There is no “family making”, it happened naturally with the Chosen Children of Prophecy, or from their backstory tying into my intentions. Of course it was my intention for them to look after the children and see them as family, but I didn’t force it upon them, they forced it upon themselves by taking tutorship of them. 

Conclusion 

The player character without a family, or close friends that are treated like family, has nothing to fear or fight for. They only fear for the death of themselves, and maybe some of the other player characters. Give them things to fight for and they will fear and respect your world even more. They will think on their actions. 

This isn’t always the play-style of course, sometimes they want to kill big monsters, collect the gold and get cool gear.

I feel that the family aspect of D&D can be accommodated into that play-style, through memorable NPCs, player investment and a desire to create a legacy in-world

And so fell Prince Finn Voltaire into fire and darkness, killed by the very devil lord who granted him his sorcerous powers. 
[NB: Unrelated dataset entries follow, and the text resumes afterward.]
Relaxed structures: V7Ge

In V7Ge, one Ge atom in 4 was replaced by Al or In. All runs used one cell of 32 atoms, in which the atoms and the lattice relaxed.

V7Ge (Pm-3), relaxed in r2SCAN+D3(BJ)-ATM:
{"group": "Pm-3", "cell": {"a": 4.722}, "sites": [["Ge", "1b", 0.5, 0.5, 0.5], ["V", "1a", 0, 0, 0], ["V", "6g", 0, 0.244, 0.5]]}

V7Ge (Pm-3), relaxed in HSE12s:
{"group": "Pm-3", "cell": {"a": 4.706}, "sites": [["Ge", "1b", 0.5, 0.5, 0.5], ["V", "1a", 0, 0, 0], ["V", "6g", 0, 0.2439, 0.5]]}

Al substituting for Ge in V7Ge (Pm-3), 1 in 4, relaxed in r2SCAN:
{"group": "Im-3", "cell": {"a": 9.49}, "sites": [["Al", "2a", 0, 0, 0], ["Ge", "6b", 0, 0, 0.5], ["V", "8c", 0.25, 0.25, 0.25], ["V", "24g", 0, 0.2499, 0.372], ["V", "24g", 0, 0.2515, 0.1279]]}

Al substituting for Ge in V7Ge (Pm-3), 1 in 4, relaxed in PBEsol:
{"group": "Im-3", "cell": {"a": 9.424}, "sites": [["Al", "2a", 0, 0, 0], ["Ge", "6b", 0, 0, 0.5], ["V", "8c", 0.25, 0.25, 0.25], ["V", "24g", 0, 0.2499, 0.3719], ["V", "24g", 0, 0.2516, 0.128]]}

Al substituting for Ge in V7Ge (Pm-3), 1 in 4, relaxed in r2SCAN+D3(BJ)-ATM:
{"group": "Im-3", "cell": {"a": 9.454}, "sites": [["Al", "2a", 0, 0, 0], ["Ge", "6b", 0, 0, 0.5], ["V", "8c", 0.25, 0.25, 0.25], ["V", "24g", 0, 0.2499, 0.372], ["V", "24g", 0, 0.2515, 0.1279]]}

Al substituting for Ge in V7Ge (Pm-3), 1 in 4, relaxed in HSE12s:
{"group": "Im-3", "cell": {"a": 9.42}, "sites": [["Al", "2a", 0, 0, 0], ["Ge", "6b", 0, 0, 0.5], ["V", "8c", 0.25, 0.25, 0.25], ["V", "24g", 0, 0.25, 0.3721], ["V", "24g", 0, 0.2516, 0.1281]]}

Al substituting for Ge in V7Ge (Pm-3), 1 in 4, relaxed in HSE06:
{"group": "Im-3", "cell": {"a": 9.442}, "sites": [["Al", "2a", 0, 0, 0], ["Ge", "6b", 0, 0, 0.5], ["V", "8c", 0.25, 0.25, 0.25], ["V", "24g", 0, 0.25, 0.3719], ["V", "24g", 0, 0.2515, 0.1281]]}

In substituting for Ge in V7Ge (Pm-3), 1 in 4, relaxed in r2SCAN:
{"group": "Im-3", "cell": {"a": 9.53}, "sites": [["Ge", "6b", 0, 0, 0.5], ["In", "2a", 0, 0, 0], ["V", "8c", 0.25, 0.25, 0.25], ["V", "24g", 0, 0.2502, 0.3722], ["V", "24g", 0, 0.2567, 0.1296]]}

In substituting for Ge in V7Ge (Pm-3), 1 in 4, relaxed in PBEsol:
{"group": "Im-3", "cell": {"a": 9.462}, "sites": [["Ge", "6b", 0, 0, 0.5], ["In", "2a", 0, 0, 0], ["V", "8c", 0.25, 0.25, 0.25], ["V", "24g", 0, 0.2502, 0.3721], ["V", "24g", 0, 0.2567, 0.1299]]}

In substituting for Ge in V7Ge (Pm-3), 1 in 4, relaxed in r2SCAN+D3(BJ)-ATM:
{"group": "Im-3", "cell": {"a": 9.495}, "sites": [["Ge", "6b", 0, 0, 0.5], ["In", "2a", 0, 0, 0], ["V", "8c", 0.25, 0.25, 0.25], ["V", "24g", 0, 0.2501, 0.3722], ["V", "24g", 0, 0.2567, 0.1296]]}

In substituting for Ge in V7Ge (Pm-3), 1 in 4, relaxed in HSE12s:
{"group": "Im-3", "cell": {"a": 9.46}, "sites": [["Ge", "6b", 0, 0, 0.5], ["In", "2a", 0, 0, 0], ["V", "8c", 0.25, 0.25, 0.25], ["V", "24g", 0, 0.2502, 0.3722], ["V", "24g", 0, 0.2568, 0.1296]]}

In substituting for Ge in V7Ge (Pm-3), 1 in 4, relaxed in HSE06:
{"group": "Im-3", "cell": {"a": 9.481}, "sites": [["Ge", "6b", 0, 0, 0.5], ["In", "2a", 0, 0, 0], ["V", "8c", 0.25, 0.25, 0.25], ["V", "24g", 0, 0.2503, 0.372], ["V", "24g", 0, 0.2567, 0.1295]]}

But his sons survived him. 

One child went south with his mother into the caves of Deeptemple Falls, hidden by the valley elves and the mountain dwarves, for he was the son of a prince, and might one day be king…

One child went north, motherless, to be shielded and raised by King Vaylith of he Ten Towered City, to be trained and raised in politics and knightly combat… for he was the son of a prince, and might one day be king…

Neither knew of one another, and neither knew they were themselves a prince… who might one day be king.